Partition: How to add a wait after every partition
Asked Answered
M

1

1

I have an API that has accepts 20 requests per minute, after that, I need to wait for 1 minute before querying it. I have a list of items (usually 1000+) whose details I need to query from the API, my thought was I could use Partitioner to partition my list into 20 items/requests but soon I realized the Partitioner does not work like that, my 2nd thought was adding a delay in the partition but that too is a bad idea, from my understanding it adds a delay after every request which is not needed, instead, I need a delay after every Partition. Below is my code:

public static async Task<IEnumerable<V>> ForEachAsync<T, V>(this IEnumerable<T> source,
    int degreeOfParallelism, Func<T, Task<V>> body, CancellationToken token,
    [Optional] int delay)
{
    var whenAll = await Task.WhenAll(
        from partition in Partitioner.Create(source).GetPartitions(degreeOfParallelism)
        select Task.Run(async delegate {
            var allResponses = new List<V>();
            using (partition)
                while (partition.MoveNext())
                {
                    allResponses.Add(await body(partition.Current));
                    await Task.Delay(TimeSpan.FromSeconds(delay));
                }
            return allResponses;
        }, token));
    return whenAll.SelectMany(x => x);
}

Does anyone know how I can accomplish this?

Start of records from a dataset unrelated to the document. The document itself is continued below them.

ML estimates for materials that may not exist.

BaAgCuGeSe4 (space group I-4) by ML-r2SCAN+rVV10 => sound velocity vT (shear mode) 1.76 km/s
Al15Zn13GaSnO38 (space group P1) by ML-r2SCAN+U => sound velocity vT (shear mode) 3.83 km/s
Hf6OsIn2 (space group P-62m) by ML-r²SCAN => sound velocity vT (shear mode) 2.05 km/s
MoPt3 (space group P63/mmc) by ML-r²SCAN => sound velocity vT (shear mode) 2.22 km/s
Y2IrN2 (space group I4/mmm) by ML-r²SCAN => sound velocity vT (shear mode) 3.27 km/s
Tl2Te5 (space group P212121) by ML-r2SCAN+rVV10 => sound velocity vT (shear mode) 1.112 km/s
Zr4NbRu5 (space group P4/mmm) by ML-r²SCAN => sound velocity vT (shear mode) 2.91 km/s
K7SrY2Dy15O30 (space group R32) by ML-r²SCAN => sound velocity vT (shear mode) 2.82 km/s
Zr2BeW5C6 (space group C2/c) by ML-r²SCAN => sound velocity vT (shear mode) 3.68 km/s
CaMnIrSb2 (space group I-4m2) by ML-r²SCAN => sound velocity vT (shear mode) 1.66 km/s
Nd2Sn2O7 (space group P21) by ML-r²SCAN => sound velocity vT (shear mode) 3.30 km/s
Ca3LaZn3Bi6Pd8 (space group P4mm) by ML-r²SCAN => sound velocity vT (shear mode) 1.42 km/s
RbLaSiS4 (space group P21) by ML-r2SCAN+rVV10 => sound velocity vT (shear mode) 2.02 km/s
C8H12MnN2O4S (space group Pmc21) by ML-r2SCAN+rVV10 => sound velocity vT (shear mode) 2.42 km/s
K3Ni3Ta2As8 (space group C2/c) by ML-r2SCAN+rVV10 => sound velocity vT (shear mode) 1.84 km/s
Tl5Nb2O4Cl9 (space group Immm) by ML-r2SCAN+rVV10 => sound velocity vT (shear mode) 1.39 km/s
SrLa2 (space group R-3) by ML-r²SCAN => sound velocity vT (shear mode) 1.54 km/s
Sc6Si2AsSe3 (space group C2/m) by ML-r²SCAN => sound velocity vT (shear mode) 3.61 km/s
Ti2AgSn (space group P4/mmm) by ML-r²SCAN => sound velocity vT (shear mode) 2.84 km/s
RhCd2Si5 (space group I4/mmm) by ML-r²SCAN => sound velocity vT (shear mode) 2.41 km/s
Ca4SrS5 (space group Immm) by ML-r²SCAN => sound velocity vT (shear mode) 3.81 km/s
CaSc2Te4 (space group I422) by ML-r2SCAN+rVV10 => sound velocity vT (shear mode) 2.11 km/s
CrCo2Zn (space group P4/mmm) by ML-r²SCAN => sound velocity vT (shear mode) 3.16 km/s
LaScS2 (space group R-3m) by ML-r²SCAN => sound velocity vT (shear mode) 3.20 km/s
Ac3BiCo2O9 (space group C2/c) by ML-r²SCAN => sound velocity vT (shear mode) 2.57 km/s
LaFe3(SO4)2(OH)6 (space group R-3m) by ML-r2SCAN+U => sound velocity vT (shear mode) 3.40 km/s
YBiAs2O8 (space group I-4m2) by ML-r²SCAN => sound velocity vT (shear mode) 2.87 km/s
ordered Cs0.5Rb0.5VH4N2O2 (space group P-1) by ML-r²SCAN => sound velocity vT (shear mode) 1.78 km/s
RhAgSi2 (space group Pcca) by ML-r²SCAN => sound velocity vT (shear mode) 2.87 km/s
SrLaMg2Rh (space group P4/mmm) by ML-r²SCAN => sound velocity vT (shear mode) 2.25 km/s
Ti2In5W4 (space group C2/m) by ML-r²SCAN => sound velocity vT (shear mode) 2.29 km/s
CaMn3Ga7Fe3Ni (space group Imma) by ML-r²SCAN => sound velocity vT (shear mode) 2.95 km/s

# Machine-learning estimates for known or invented materials (not first-principles results)

formula	space group	method	remark	result
CdSn2Te8At2Pb6	No. 14	ML-HSE06	-	electronic permittivity 16
FeSbO4	No. 65	ML-r2SCAN+U	without LO-TO splitting	highest zone-center phonon frequency 766 cm⁻¹
CaC2S2O6F6	No. 148	ML-r2SCAN+rVV10	-	bulk modulus 13 GPa
film of crystalline Ti3HfN4 on amorphous alumina	-	ML-r²SCAN	a learned potential made the glass; this method failed a lab check	effective work function 3.3 eV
Hf3PdZn4 in Pm was studied in ML-r2SCAN, where its maximum ρλ over the transport axes equals 31.2 ×10⁻¹⁶ Ω m².

Within ML-r2SCAN, AlBa2Ga6 in P-3m1 is found to have a perceptual lightness L* of 83.2.

the hexagonal strontium(10-10)/orthorhombic potassium peroxide (111) interface, coincidence cell 3 was studied in ML-r²SCAN+rVV10, where its smallest cross-interface atomic separation equals 2.56 angstrom.

Within ML-r2SCAN, Ag2AuIn9La12 in Cmcm is found to have a Fermi-level density of states of 0.72 per eV per atom.

Within ML-r2SCAN, AlGa3GeLa2Pd3 in C2/m is found to have a cohesive energy (E_coh) of 4.45 eV atom⁻¹.

Within ML-r2SCAN, Al2MgZn3 in Pmm2 is found to have a real permittivity ε′ at 633 nm of -30.1.

Within ML-r2SCAN, Ba6In2Ni in P-62m is found to have a P-wave velocity V_P of 2.27 km/s.

Within ML-r²SCAN+rVV10, Br2INbS in C2 is found to have an electron effective mass for density of states calculations of 5.1 mₑ.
CuGaSe₂(101) (I4̄2d) on Mg₃BN₃(101̄0) (P6₃/mmc)
functional: ML-r²SCAN+rVV10 with HSE06 band edges
valence band offset of CuGaSe₂ with respect to Mg₃BN₃: 0.25 eV

Ta₃N₅(001) (Cmcm) on RbAgO(100) (I4/mmm)
functional: ML-r²SCAN+rVV10 with HSE06 band edges
valence band offset of Ta₃N₅ with respect to RbAgO: 1.22 eV

P63mc ZnO(11-20) on I4/mmm Ba2HfS4(110)
functional: ML-r²SCAN+rVV10 with HSE06 band edges
valence band offset of ZnO with respect to Ba₂HfS₄: -1.08 eV

LaAlO₃(110) (Pm3̄m) on CsCl(110) (Pm3̄m)
functional: ML-r²SCAN+rVV10 with HSE06 band edges
valence band offset of LaAlO₃ with respect to CsCl: 0.92 eV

ML-r2SCAN+rVV10 predicts that trigonal Mn4Nb2Au3Se12 (P3m1) has an imaginary part of the dielectric constant due to interband transitions at 1.25 eV of 9.9.

ML-r2SCAN gives orthorhombic Y3Hf24Nb3ZnRu (Pmmn) an imaginary part of the dielectric constant due to interband transitions at 1.25 eV of 35.3.

ML-r2SCAN gives orthorhombic Sr3NiCu (Pmmn) an imaginary part of the dielectric constant due to interband transitions at 1.25 eV of 18.9.

ML-r2SCAN predicts that CaZrPt2Ag2 (Cm) has an imaginary part of the dielectric constant due to interband transitions at 1.25 eV of 20.1.

ML-r2SCAN+rVV10 predicts that monoclinic Mg3Ga4Ni3Bi (C2) has an imaginary part of the dielectric constant due to interband transitions at 1.25 eV of 35.6.

ML-r2SCAN gives orthorhombic CaRhGa4 (Cmcm) an imaginary part of the dielectric constant due to interband transitions at 1.25 eV of 37.5.

ML-r2SCAN gives rhombohedral Ca9In7CuPt2 (R-3m) an imaginary part of the dielectric constant due to interband transitions at 1.25 eV of 22.8.

ML-r2SCAN predicts that ZrSc3Ga4Ag6 (Fmmm) has an imaginary part of the dielectric constant due to interband transitions at 1.25 eV of 28.2.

Misdeed answered 21/1, 2021 at 10:41 Comment(8)
Related: How to execute tasks in parallel but not more than N tasks per T seconds?Contagious
Does the duration of the requests counts towards the requests-per-minute policy? In other words are you allowed to start 20 requests per minute (independently of their duration), or you must wait for a minute after the completion of the 20 previous requests?Contagious
@TheodorZoulias no it does not, what matters is; 20 calls per minute.Misdeed
Related: Add delay to parallel API call (Polly)Contagious
As a side note, be aware that your current implementation of ForEachAsync (which is probably a modified version of the last ForEachAsync in this article), handles exceptions in a non-ideal way. The reasons are explained in the comments of this answer.Contagious
@TheodorZoulias I have eliminated the ForEachAsync, the RateLimiter in your previous comment seems to work, I am currently testing it and will get back.Misdeed
You mean the RateLimiter class from this answer? That's a fairly complicated piece of code. It's beyond my capabilities to review it and confirm its correctness.Contagious
Another related question: Simple way to rate limit HttpClient requestsContagious
C
9

Here is a RateLimiter class that you could use in order to limit the frequency of the asynchronous operations. It is a simpler implementation of the RateLimiter class that is found in this answer.

/// <summary>
/// Limits the number of workers that can access a resource, during the specified
/// time span.
/// </summary>
public class RateLimiter
{
    private readonly SemaphoreSlim _semaphore;
    private readonly TimeSpan _timeUnit;

    public RateLimiter(int maxActionsPerTimeUnit, TimeSpan timeUnit)
    {
        if (maxActionsPerTimeUnit < 1)
            throw new ArgumentOutOfRangeException(nameof(maxActionsPerTimeUnit));
        if (timeUnit < TimeSpan.Zero || timeUnit.TotalMilliseconds > Int32.MaxValue)
            throw new ArgumentOutOfRangeException(nameof(timeUnit));
        _semaphore = new SemaphoreSlim(maxActionsPerTimeUnit, maxActionsPerTimeUnit);
        _timeUnit = timeUnit;
    }

    public async Task WaitAsync(CancellationToken cancellationToken = default)
    {
        await _semaphore.WaitAsync(cancellationToken).ConfigureAwait(false);
        // Schedule the release of the semaphore using a Timer.
        // Use the newly created Timer object as the state object, to prevent GC.
        // Handle the unlikely case that the _timeUnit is invalid.
        System.Threading.Timer timer = new(_ => _semaphore.Release());
        try { timer.Change(_timeUnit, Timeout.InfiniteTimeSpan); }
        catch { _semaphore.Release(); throw; }
    }
}

Usage example:

List<string> urls = GetUrls();

RateLimiter rateLimiter = new(20, TimeSpan.FromMinutes(1.0));

string[] documents = await Task.WhenAll(urls.Select(async url =>
{
    await rateLimiter.WaitAsync();
    return await _httpClient.GetStringAsync(url);
}));

Online demo.

The Timer is constructed with this specific constructor to prevent it from being garbage collected until it fires, as explained in this answer by Nick H.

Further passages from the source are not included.